Marquesate (marquesate) wrote in little_details,

US Military Award for foreign national in 1991

My question is as follows: A British civilian (ex-British Special Forces SAS soldier) working as close security in a crisis zone in 1991 is being taken to another location by a US military flight in a helicopter. The purpose of the flight is non combatant and there is no expected enemy action any more, since the enemy had surrendered. The helicopter is shot down by insurgents (who could be classed as enemies? Or do they have to be "official" enemies?) co-pilot dies, pilot and two crew are injured. To cut a long story short, extraction by US military is not possible at that stage and the British character gets them all to safety, including one incidents of enemy/insurgent confrontation.
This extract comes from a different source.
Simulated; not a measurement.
{"formula": "SrNi4B4", "space_group": "P4_2/n", "property": "orbital make-up of the electronic states", "method": {"name": "r²SCAN, with Löwdin's projections of the states", "program": "our DFT code", "known_error": "In our tests on 61 crystals, our DFT code and VASP agreed within 0.05 eV on a centre and 1 point on a share nine times in ten, but another choice of orbitals often changes a share by 10 to 60% of itself, and typically moves a centre by 0.1 eV, or by 0.3 for an early metal's d and 0.7 for a metal's p."}, "notes": ["Our DFT code projects the states on free atoms' orbitals, made orthogonal by Löwdin's method, and our own script averages over energy, so counts and shares are approximate.", "A shell's centre is the mean energy of the middle 80% of its filled states, over all its element's atoms, and its marks are the means around their 10% and 90% points. Its count includes its share of the bonds, so a formally empty shell has one too.", "Energies are from the Fermi level, and states are counted down to −12 eV, or −17 for B 2p. A shell may have gaps between its marks, so its centre is a mean and needn't be a level. Weight in a distant band can pull a mark far out, and the centre too.", "Densities of states are of both spins, and are converged to about 5%, except beside narrow peaks and in dips. Those at the Fermi level are averaged over about 0.1 eV, so beside a steep edge they take in its tail.", "The rest of the states lies in shells that aren't named, such as most elements' outer s, or in no orbital, as between the atoms. Most metals' empty p shells aren't projected on, so their neighbours' counts and shares take in part of that weight.", "The empty d shell of Sr is projected on for the shares, and not for the counts.", "The d shell of Sr is wide enough to take in part of the neighbours' states, so its weight at the Fermi level can be too high."], "values": {"filled_shells": {"Ni 3d": {"electrons_per_atom": 8.7, "centre_eV": -2.67, "lower_mark_eV": -4.7, "upper_mark_eV": -1.0}, "B 2p": {"electrons_per_atom": 2.7, "centre_eV": -4.17, "lower_mark_eV": -7.8, "upper_mark_eV": -1.0}}, "states_at_the_fermi_level_per_eV_per_atom": 0.39, "mean_states_per_eV_per_atom_in_ranges_from_the_fermi_level": {"−1.5 to 0 eV": 0.55, "−0.3 to 0 eV": 0.48, "0 to 0.3 eV": 0.32, "0 to 1.5 eV": 0.33}, "shares_at_the_fermi_level_percent": {"Ni 3d": 56, "B 2p": 28, "Sr 4d": 7, "the rest": 8}, "states_at_the_fermi_level_per_eV_per_atom_of_its_element": {"Sr 4d": 0.25, "Ni 3d": 0.49, "B 2p": 0.25}}, "structure": {"origin_choice": 2, "cell": {"a": 7.261, "c": 3.695}, "sites": [["Sr", "2a", 0.25, 0.25, 0.25], ["Ni", "8g", 0.1093, 0.6466, 0.1562], ["B", "8g", 0.0446, 0.9194, 0.1551]], "relaxed_in": "r²SCAN", "starting_structure": "a calculated one from the Alexandria database"}, "ground_state": {"method": "r²SCAN", "program": "our DFT code", "energy_above_hull_meV_per_atom": 112, "magnetic_order": "none"}, "notes_on_the_results": {"notes": ["Within 1.5 eV of the Fermi level the density of states, per eV and atom and averaged over about 0.1 eV, is highest (1.23) at the lower end of that range. Within 1.5 eV of the Fermi level it is lowest (0.27) at +0.85 eV."]}, "run_times": {"this_property": ["Our DFT code, r²SCAN single point with density of states, 2 runs (18 atoms, 250 k-points, 1,458-point k-mesh for the density of states): 38 to 45 s each on 16 vCPUs (Intel Xeon).", "Of these, the runs added for the analysis of the shells (methods run: r²SCAN) used 10 vCPU-minutes.", "Of these, the runs added for the analysis of the Fermi level (methods run: r²SCAN) used 12 vCPU-minutes.", "A calculation may also rest on runs that weren't added for it."]}}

Without the character, the chances of the injured crew would have been very slim (insurgents knew the crash site).

I am not interested in if any of the above is realistic (it has been written, is finished, and reads very well), but the question is would the British national receive a medal for his fairly heroic deeds, putting his own life on the line (injured as well, but functional) to get them all out of the danger zone?

If yes, what would it be? I have been searching on several sites for information on US military medals and when they are given out, but alas, I am an expert in all things British army, but know nothing about US military.

Now, I have found quite a bit of information on US medals, like the Soldier's medal and the Legion of Merit and its Legionnaire degree, but what it does not tell me is the nitty gritty detail of would someone who is not working directly for the US army (thus for Soldier's medal "or of a friendly foreign nation who, while serving in any capacity with the Army of the United States" does not apply) but neither does it apply that the character is still in the British Forces nor government (thus for Legion of Merit "decoration is issued both to United States military personnel and to military and political figures of foreign governments.") does not apply either.

Furthermore, the Soldier's medal is not for direct contact with an enemy, but I cannot find out if the scenario described above classifies as direct contact or not. Neither have I been able to find out (through the descriptions of awards) if the incident would even warrant as medal-material at all, let alone the Legion of Merit (legionnaire class). I do have to say that the British Forces are a lot more reluctant to award medals than the US military, thus the information that I found is all very nebulous to me.

Any and all insider information is most highly appreciated.